Change has never been my strong suit - it’s either something I didn’t ask for and comes so quickly I’m completely thrown off balance and find myself on the floor screaming. Or it’s something I need deeply and nothing on the universe can match my pace. The past year has been both of these things.
I was called privileged recently and it really got under my skin. It’s a word that’s been throw at me more than once and it’s an easy one to levy, because people don’t see all the WORK that has gone into building my life. I made a series of conscious decisions to be where I am, for better or worse. Unfortunately, a lot of the “for worse” has been at the forefront of my brain recently and being called privileged while holding hands with my mistakes stung in a way I can’t begin to quantify.

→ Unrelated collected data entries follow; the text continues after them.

Rough figures, taken from calculations and perturbed at random

Q: What does approximate HSE06 give for Be incorporated on the Si sublattice next to Cl incorporated on the C sublattice (Be<sub>Si</sub>–Cl<sub>C</sub>) in 4H-silicon carbide [P6<sub>3</sub>mc]?
A: The transition level above valence band (+1/0) is 2.53 eV.

Q: What does approximate HSE06 give for C on O's site next to interstitial H in beta-Ga2O3 [C2/m]?
A: The binding energy (positive if they attract) (between neutral defects) is 2.2 eV.

Q: What does approximate HSE06 give for Sc on Zr's site next to Sc on Zr's site in monoclinic ZrO2 [P21/c]?
A: The binding energy (positive if they attract) (Sc_Zr(0) + Sc_Zr(0) → Sc_Zr–Sc_Zr(0)) is 1.54 eV.

Task: estimate the approximate HSE06 result for Si incorporated on the Hf sublattice next to a vacancy on the O sublattice (Si<sub>Hf</sub>–V<sub>O</sub>) in HfO<sub>2</sub> (hafnia) [Pca2<sub>1</sub>].
Answer: binding energy (positive if they attract) (Fermi level at mid-gap) 1.54 eV

Q: What does approximate HSE06 give for F incorporated on the O sublattice (F<sub>O</sub>) in ordered Hf<sub>0.5</sub>Zr<sub>0.5</sub>O<sub>2</sub> [Pc] (an ordered alloy)?
A: The transition level above valence band (0/-1) is 5.01 eV.

Task: estimate the approximate HSE06 result for Li incorporated on the Ga sublattice next to an interstitial F atom (Li<sub>Ga</sub>–F<sub>i</sub>) in α-gallium nitride (remark: Li_Ga–F_i(0) can rearrange into a lower defect; Li_Ga–F_i can rearrange into a lower defect; F_i can rearrange into a lower defect).
Answer: binding energy (positive if they attract) (between neutral defects) 2.33 eV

Part of my reading has been a re-read of ACOTAR. (Spoilers are inbound) During my first read I mostly identified with Feyre and I still do - however, I have much more empathy for Nesta this time around. This version of me would have also taken something from the Cauldron.
This Tumblr post has been floating around the internet the past two days, “2025 is the year to get around to it. rub some dirt in the gaping wound of your heart and bare your teeth to your own life”.
May we all force quit that which doesn’t serve us and bare our teeth at life.